* What this task involves: Restating the data exactly is the whole task.

* Provided data:
/---
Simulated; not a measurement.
{"formula": "Ba2GeTe2Se2", "space_group": "P2_1/m", "property": "electric field gradients and quadrupole couplings", "method": {"name": "r²SCAN+rVV10", "program": "dft", "known_error": "In our tests on 74 crystals, 83 quadrupole couplings of various elements lay typically 10% from the measured ones, and within 25% four times in five, though small ones can be far off."}, "notes": ["The gradients are for atoms at rest. Vzz is the tensor's principal value of largest size. A coupling is the size of eQVzz/h, for the isotope's tabulated quadrupole moment Q (Stone, IAEA, INDC(NDS)-0833, 2021). A site's number counts its element's sites in the structure's order.", "Spin–orbit coupling is left out, which can move the gradients at and beside Te. In our tests it moved some heavy elements' by next to nothing, and Bi's in Bi₂Se₃ by over half.", "The remaining notes are on the crystal's structure and ground state.", "Without spin–orbit coupling, a narrow gap in r²SCAN+rVV10 of a compound of Sb, Te, Hg or Tl can be too wide as well as too narrow.", "With spin–orbit coupling a gap in r²SCAN+rVV10 is usually too narrow, so it needn't be nearer the real one than the gap without."], "structure": {"cell": {"a": 7.429, "b": 7.211, "c": 9.296, "beta": 108.36}, "sites": [["Ba", "2e", 0.219, 0.25, 0.0546], ["Ba", "2e", 0.2292, 0.25, 0.5568], ["Ge", "2e", 0.7856, 0.25, 0.1989], ["Te", "2e", 0.6062, 0.25, 0.3955], ["Te", "2e", 0.6144, 0.25, 0.9112], ["Se", "4f", 0.0039, 0.0041, 0.7458]], "relaxed_in": "r²SCAN+rVV10", "starting_structure": "a calculated one from the Materials Project"}, "values": {"sites": {"Ba1": {"Vzz_1e21_V_per_m2": -5.05, "asymmetry": 0.51, "Vzz_axis": "at 38° to its shortest bond (to Se)", "isotope": "137Ba", "quadrupole_coupling_size_MHz": 28.8, "highest_NQR_line_MHz": 15.0}, "Ba2": {"Vzz_1e21_V_per_m2": 5.96, "asymmetry": 0.22, "Vzz_axis": "at 66° to its shortest bond (to Se)", "isotope": "137Ba", "quadrupole_coupling_size_MHz": 34.0, "highest_NQR_line_MHz": 17.1}, "Ge": {"Vzz_1e21_V_per_m2": 1.52, "asymmetry": 0.27, "isotope": "73Ge", "quadrupole_coupling_size_MHz": 7.19, "highest_NQR_line_MHz": 1.19}, "Te1": {"Vzz_1e21_V_per_m2": 53.7, "asymmetry": 0.01}, "Te2": {"Vzz_1e21_V_per_m2": 55.2, "asymmetry": 0.1}, "Se": {"Vzz_1e21_V_per_m2": 31.8, "asymmetry": 0.04}}}, "ground_state": {"method": "r²SCAN+rVV10", "program": "dft", "energy_above_hull_meV_per_atom": 0, "magnetic_order": "none"}, "run_times": {"this_property": ["r²SCAN+rVV10 single point with electric field gradients (14 atoms, 90 k-points): 13 s on 16 vCPUs (AMD EPYC)."]}}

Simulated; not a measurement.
{"formula": "NiPtGe2", "space_group": "Pmn2_1", "property": "Bader charges", "method": {"name": "r²SCAN, with Bader's analysis of the density", "program": "our DFT code", "known_error": "In our tests on over 100 crystals, our DFT code's and VASP's mean charges of an element differed by 0.01 e in the median, and by about 0.3 e at most, in perchlorates, where our DFT code's match a calculation with all the electrons."}, "notes": ["Sites are numbered by element in the order of the structure's list, and are given only where an element's atoms differ by 0.05 e or more.", "A Bader charge is not an oxidation state: in a salt it's usually smaller, and in an alloy it also counts how the atoms share the space.", "Our own script averages the atoms' charges, and gives any maximum of the density on a bond between two like atoms of a non-metal or metalloid to those atoms.", "Electrons between the atoms, as in an electride, count as an atom's unless the density has a maximum there.", "The values leave out spin–orbit coupling."], "caution": "The crystal's structure or ground state is in some doubt; see the notes after the results.", "values": {"mean_charges_e": {"Ni": 0.0, "Pt": -0.81, "Ge": 0.41}, "charges_of_unlike_sites_e": {"Ge1": 0.46, "Ge2": 0.36}, "mean_basin_volumes_Å3": {"Ni": 12.1, "Pt": 19.2, "Ge": 14.3}}, "structure": {"cell": {"a": 3.615, "b": 5.519, "c": 6.006}, "sites": [["Ni", "2a", 0, 0.2511, 0], ["Pt", "2a", 0, 0.7444, 0.1159], ["Ge", "2a", 0, 0.0588, 0.3941], ["Ge", "2a", 0, 0.5695, 0.7167]], "relaxed_in": "r²SCAN", "starting_structure": "a calculated one from the Open Quantum Materials Database"}, "ground_state": {"method": "r²SCAN", "program": "our DFT code", "energy_above_hull_meV_per_atom": 24, "magnetic_order": "none"}, "notes_on_the_results": {"notes": ["The remaining notes are on the crystal's structure and ground state.", "The crystal lies 24 meV per atom above another structure of this formula, one from OQMD in space group P2_1/m."]}, "run_times": {"this_property": ["Our DFT code, r²SCAN single point with Bader charges (8 atoms, 672 k-points): 1.9 min on 4 vCPUs (Intel Xeon)."]}}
\---
* Output for this task:
Simulated; not a measurement.
{"formula": "Ba2GeTe2Se2", "space_group": "P2_1/m", "property": "electric field gradients and quadrupole couplings", "method": {"name": "r²SCAN+rVV10", "program": "dft", "known_error": "In our tests on 74 crystals, 83 quadrupole couplings of various elements lay typically 10% from the measured ones, and within 25% four times in five, though small ones can be far off."}, "notes": ["The gradients are for atoms at rest. Vzz is the tensor's principal value of largest size. A coupling is the size of eQVzz/h, for the isotope's tabulated quadrupole moment Q (Stone, IAEA, INDC(NDS)-0833, 2021). A site's number counts its element's sites in the structure's order.", "Spin–orbit coupling is left out, which can move the gradients at and beside Te. In our tests it moved some heavy elements' by next to nothing, and Bi's in Bi₂Se₃ by over half.", "The remaining notes are on the crystal's structure and ground state.", "Without spin–orbit coupling, a narrow gap in r²SCAN+rVV10 of a compound of Sb, Te, Hg or Tl can be too wide as well as too narrow.", "With spin–orbit coupling a gap in r²SCAN+rVV10 is usually too narrow, so it needn't be nearer the real one than the gap without."], "structure": {"cell": {"a": 7.429, "b": 7.211, "c": 9.296, "beta": 108.36}, "sites": [["Ba", "2e", 0.219, 0.25, 0.0546], ["Ba", "2e", 0.2292, 0.25, 0.5568], ["Ge", "2e", 0.7856, 0.25, 0.1989], ["Te", "2e", 0.6062, 0.25, 0.3955], ["Te", "2e", 0.6144, 0.25, 0.9112], ["Se", "4f", 0.0039, 0.0041, 0.7458]], "relaxed_in": "r²SCAN+rVV10", "starting_structure": "a calculated one from the Materials Project"}, "values": {"sites": {"Ba1": {"Vzz_1e21_V_per_m2": -5.05, "asymmetry": 0.51, "Vzz_axis": "at 38° to its shortest bond (to Se)", "isotope": "137Ba", "quadrupole_coupling_size_MHz": 28.8, "highest_NQR_line_MHz": 15.0}, "Ba2": {"Vzz_1e21_V_per_m2": 5.96, "asymmetry": 0.22, "Vzz_axis": "at 66° to its shortest bond (to Se)", "isotope": "137Ba", "quadrupole_coupling_size_MHz": 34.0, "highest_NQR_line_MHz": 17.1}, "Ge": {"Vzz_1e21_V_per_m2": 1.52, "asymmetry": 0.27, "isotope": "73Ge", "quadrupole_coupling_size_MHz": 7.19, "highest_NQR_line_MHz": 1.19}, "Te1": {"Vzz_1e21_V_per_m2": 53.7, "asymmetry": 0.01}, "Te2": {"Vzz_1e21_V_per_m2": 55.2, "asymmetry": 0.1}, "Se": {"Vzz_1e21_V_per_m2": 31.8, "asymmetry": 0.04}}}, "ground_state": {"method": "r²SCAN+rVV10", "program": "dft", "energy_above_hull_meV_per_atom": 0, "magnetic_order": "none"}, "run_times": {"this_property": ["r²SCAN+rVV10 single point with electric field gradients (14 atoms, 90 k-points): 13 s on 16 vCPUs (AMD EPYC)."]}}

Simulated; not a measurement.
{"formula": "NiPtGe2", "space_group": "Pmn2_1", "property": "Bader charges", "method": {"name": "r²SCAN, with Bader's analysis of the density", "program": "our DFT code", "known_error": "In our tests on over 100 crystals, our DFT code's and VASP's mean charges of an element differed by 0.01 e in the median, and by about 0.3 e at most, in perchlorates, where our DFT code's match a calculation with all the electrons."}, "notes": ["Sites are numbered by element in the order of the structure's list, and are given only where an element's atoms differ by 0.05 e or more.", "A Bader charge is not an oxidation state: in a salt it's usually smaller, and in an alloy it also counts how the atoms share the space.", "Our own script averages the atoms' charges, and gives any maximum of the density on a bond between two like atoms of a non-metal or metalloid to those atoms.", "Electrons between the atoms, as in an electride, count as an atom's unless the density has a maximum there.", "The values leave out spin–orbit coupling."], "caution": "The crystal's structure or ground state is in some doubt; see the notes after the results.", "values": {"mean_charges_e": {"Ni": 0.0, "Pt": -0.81, "Ge": 0.41}, "charges_of_unlike_sites_e": {"Ge1": 0.46, "Ge2": 0.36}, "mean_basin_volumes_Å3": {"Ni": 12.1, "Pt": 19.2, "Ge": 14.3}}, "structure": {"cell": {"a": 3.615, "b": 5.519, "c": 6.006}, "sites": [["Ni", "2a", 0, 0.2511, 0], ["Pt", "2a", 0, 0.7444, 0.1159], ["Ge", "2a", 0, 0.0588, 0.3941], ["Ge", "2a", 0, 0.5695, 0.7167]], "relaxed_in": "r²SCAN", "starting_structure": "a calculated one from the Open Quantum Materials Database"}, "ground_state": {"method": "r²SCAN", "program": "our DFT code", "energy_above_hull_meV_per_atom": 24, "magnetic_order": "none"}, "notes_on_the_results": {"notes": ["The remaining notes are on the crystal's structure and ground state.", "The crystal lies 24 meV per atom above another structure of this formula, one from OQMD in space group P2_1/m."]}, "run_times": {"this_property": ["Our DFT code, r²SCAN single point with Bader charges (8 atoms, 672 k-points): 1.9 min on 4 vCPUs (Intel Xeon)."]}}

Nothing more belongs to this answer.